Text shown >>
Considering S-wave multichannel $\pi \pi$ scattering in the final ${\pi }^0{\pi }^0$ state, we shall deal with the 3-channel case, i.e., with the reactions $\pi \pi \to \pi \pi ,K\overline{K},\eta \eta$. In Ref. [17] it was shown that this is a minimal number of coupled channels needed to obtain correct values for the $f_0$-resonance parameters in the analysis of multichannel $\pi \pi$ scattering data. For the D-wave multichannel $\pi \pi$ scattering one ought to consider, as minimum, four coupled channels: $\pi \pi \to \pi \pi ,\left(2\pi \right)\left(2\pi \right),K\overline{K},\eta \eta$ [16]. We use the following relation between the T-matrix and S-matrix ${\left(T_0^0\right)}_{ij}=\sqrt{s}/\left(4ik\right)[{\left(S_0^0\right)}_{ij}-1]$. Therefore, redenoting in Equation (8) $a_{J=0\lambda =0}^{I=0}(\gamma \gamma \to n)\equiv a(\gamma \gamma \to n)$ and $a_{J=2\lambda =2}^{I=0}(\gamma \gamma \to n)\equiv b(\gamma \gamma \to n)$, we write the S- and D-wave amplitudes as

$$\begin{array}{ccc}\hfill F_{00}^{I=0}(\gamma \gamma \to {\pi }^0{\pi }^0)& =& a(\gamma \gamma \to {\pi }^{+}{\pi }^{-})T_0^{I=0}({\pi }^{+}{\pi }^{-}\to {\pi }^0{\pi }^0)\hfill \\ & +& a(\gamma \gamma \to K^{+}{K}^{-})T_0^{I=0}(K^{+}{K}^{-}\to {\pi }^0{\pi }^0)\hfill \\ & +& a(\gamma \gamma \to \eta \eta )T_0^{I=0}(\eta \eta \to {\pi }^0{\pi }^0),\hfill \end{array}$$

(11)

Goal of the exercise >> In the text on multichannel ππ scattering, what is the minimum number of coupled channels for D-wave multichannel ππ scattering?

Dataset excerpt >>
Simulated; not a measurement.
{"property": "migration barrier, by several methods", "host": "ZrO2", "host_structure": "monoclinic", "defect": "interstitial Ga", "charge": 1, "unpaired_electrons": 0, "definition": "The highest point of the lowest path that was found on which the guest can travel without end in at least one direction, counted from the defect's lowest form (a form is a relaxed local minimum), at a fixed charge and spin. As for diffusion in equilibrium, the path needn't pass through that form, though a guest that starts there has to get out of it first. The guest may take a host atom's site while that atom stays beside it (within 3.3 Å for the lowest form, unless the path has a lower one, and about 4.7 Å on the way, or 0.3 Å more in the larger cell). It leaves out the energy to form the defect, and any trapping at others. That path is r²SCAN's, for travel along [1 0 1]. A rough first look in r²SCAN tried the charges +3 and +1. This one was taken as the lowest of those over part of the gap. It needn't be the stable one at a given Fermi level.", "in_every_method": "The structures are r²SCAN's, in fixed supercells on the host's r²SCAN lattice, and the other methods' values are at those. A method shares the doubts of those that it builds on. There is no zero-point, thermal or spin–orbit term, and the two functionals have no added dispersion term. The values are for supercells with no spin polarisation, and a state with opposite moments on two parts of the defect can be lower. A charged cell has a uniform background, and no correction, which would nearly cancel in a barrier.", "check_against_measurements": "The only measured barriers of interstitials in oxides were of H, Li and He in TiO₂, SnO₂ and In₂O₃. The methods agreed far better with each other than with those. The search can miss a lower form or path, which no later method would mend, and a measured barrier can include trapping or be along a harder direction.", "methods": [{"method": "r²SCAN", "program": "dft", "how": "Plane-wave PAW DFT, on the host's r²SCAN lattice, with the supercell fixed and all atoms free. Forms were relaxed from many starts and joined by climbing-image elastic bands, in r²SCAN at 420 eV, in 96 sites with one mean-value k-point. The search then went on from its low forms and hops in 240 sites with the Γ point. In all it took 141 relaxations and 91 bands in r²SCAN. r²SCAN's barrier is from single points on the deciding structures, at 520 eV with one mean-value k-point. Those runs were made earlier, and aren't among the times below.", "known_error": "It missed 5 measured barriers in oxides by 0.42 eV on average (at worst 1.16 too low).", "barrier_eV": 2.65}, {"method": "HSE06", "program": "dft", "how": "r²SCAN's value, plus the change from r²SCAN to HSE06 in self-consistent single points, in 96 sites at 520 eV with one mean-value k-point.", "known_error": "It missed 5 measured barriers in oxides by 0.44 eV on average (at worst 1.17 too low).", "barrier_eV": 2.57}, {"method": "RPA+ on r²SCAN's orbitals", "program": "dft", "how": "r²SCAN's value, plus the change from r²SCAN to exact exchange with random-phase correlation and a local short-range correction, evaluated once on r²SCAN's orbitals. That is for the whole cell of 96 sites at 500 eV, without the cores' correlation, at the one k-point (½, ½, 0).", "known_error": "It missed 5 measured barriers in oxides by 0.47 eV on average (at worst 1.16 too low). Another k-point moved its change by up to 0.24 eV in a test with a small gap, and by 0.03 or less in four others.", "barrier_eV": 2.73, "each_run_with_its_scf": ["32.3 minutes on 32 vCPUs, with 25 GiB", "30.6 minutes on 32 vCPUs, with 25 GiB"]}, {"method": "RPA+ on HSE06's orbitals", "program": "dft", "how": "HSE06's value, plus the change from HSE06 to exact exchange with random-phase correlation and a local short-range correction, evaluated once on HSE06's orbitals. That is for the whole cell of 96 sites at 500 eV, without the cores' correlation, at the one k-point (½, ½, 0).", "known_error": "It missed 5 measured barriers in oxides by 0.47 eV on average (at worst 1.16 too low). Other k-points moved its change by up to 0.05 eV in five hops in Si and Ge.", "barrier_eV": 2.73, "each_run_with_its_scf": ["41.5 minutes on 32 vCPUs, with 37 GiB", "37.5 minutes on 32 vCPUs, with 37 GiB"]}, {"method": "CCSD(T) embedded in RPA+", "program": "dft", "how": "The value in RPA+ on HSE06's orbitals, plus the change when coupled cluster with singles, doubles and perturbative triples replaces it for 84 electrons on and around 1 Ga, 1 Zr and 8 O, in the same cell and at the same k-point. It keeps about 8 to 11 virtual natural orbitals for each occupied one, with an MP2 correction for more. The rest of the crystal stays in RPA+.", "known_error": "It missed 5 measured barriers in oxides by 0.46 eV on average (at worst 1.13 too low). A larger region or more virtual orbitals moved it by up to 0.03 eV in five simple closed-shell hops.", "barrier_eV": 2.76, "each_run_with_its_scf_and_rpa": ["109.5 minutes on 60 vCPUs, with 54 GiB", "145.5 minutes on 60 vCPUs, with 54 GiB"]}], "warnings_in_those_runs": {"correlation_precision": "With these settings, the correlated method runs partly below double precision."}, "structures": {"about": "r²SCAN's places in the smaller cell, in Å, of the atoms near the change, at the minimum and then at the saddle, where like atoms are paired by nearness. The saddle needn't lie beside the minimum, so the arrows needn't show a single hop, and an atom's periodic image may be nearer to the guest than the place that is shown. A star marks CCSD(T)'s region.", "unit_cell_ang": [[5.154, 0.0, 0.0], [0.0, 5.226, 0.0], [-0.872, 0.0, 5.259]], "supercell_ang": [[-1.744, 0.0, 10.518], [9.436, 0.0, 5.259], [-0.872, 10.451, 5.259]], "atoms": ["Ga* 0.00 0.00 0.00 → -0.94 0.05 -0.57", "Zr* -2.79 0.06 -0.68 → -3.52 0.31 0.36", "O* -1.01 -1.02 -1.56 → -0.86 -1.26 -1.85", "O* 1.22 -1.40 -0.05 → 1.09 -1.39 0.02", "O* 0.93 1.22 -1.15 → 0.75 1.10 -1.09", "O* -4.49 1.13 -1.02 → -4.52 1.18 -1.08", "O* -3.95 -1.49 -0.02 → -3.90 -1.61 -0.04", "O* -2.29 1.58 0.76 → -2.17 1.76 0.93", "O* -3.42 -0.61 -2.62 → -3.48 -0.63 -2.82", "O* -1.68 -1.16 0.98 → -1.62 -1.15 1.09", "O -4.33 -0.58 2.59 → -4.22 -0.48 2.34", "O -4.95 2.06 1.63 → -4.78 1.82 1.45", "O -1.56 1.58 -1.90 → -1.41 1.69 -2.10", "Zr -1.01 0.50 2.36 → -0.90 0.49 2.42", "Zr -0.54 2.66 -0.21 → -0.54 2.67 -0.27", "O 0.78 -0.61 2.55 → 0.78 -0.65 2.66", "Zr 0.00 0.50 -3.01 → 0.04 0.50 -3.13", "O 0.15 2.18 1.76 → 0.27 1.95 1.60", "Zr -0.57 -2.74 -0.28 → -0.53 -2.73 -0.27", "Zr 2.69 0.06 -0.85 → 2.45 0.01 -0.74", "Zr -3.22 -2.16 1.95 → -3.16 -2.28 1.98", "O 1.75 -0.62 -2.68 → 1.78 -0.58 -2.71"]}, "run_times": ["r²SCAN single point, in the DFT code, 2 runs (97 atoms): 12 to 13 s each on 16 vCPUs (AMD EPYC).", "HSE06 single point, in the DFT code, 2 runs (97 atoms): 64 to 83 s each on 16 vCPUs (AMD EPYC).", "RPA+ single point on r²SCAN's orbitals, in the DFT code, 2 runs (97 atoms): 1,836 to 1,938 s each on 32 vCPUs (AMD EPYC).", "RPA+ single point on HSE06's orbitals, in the DFT code, 2 runs (97 atoms): 2,251 to 2,493 s each on 32 vCPUs (AMD EPYC).", "CCSD(T) within RPA+ single point on HSE06's orbitals, in the DFT code, 2 runs (97 atoms): 6,571 to 8,731 s each on 60 vCPUs (Intel Xeon)."]}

Task solution >> Four coupled channels: ππ → ππ, (2π)(2π), KK̄ and ηη.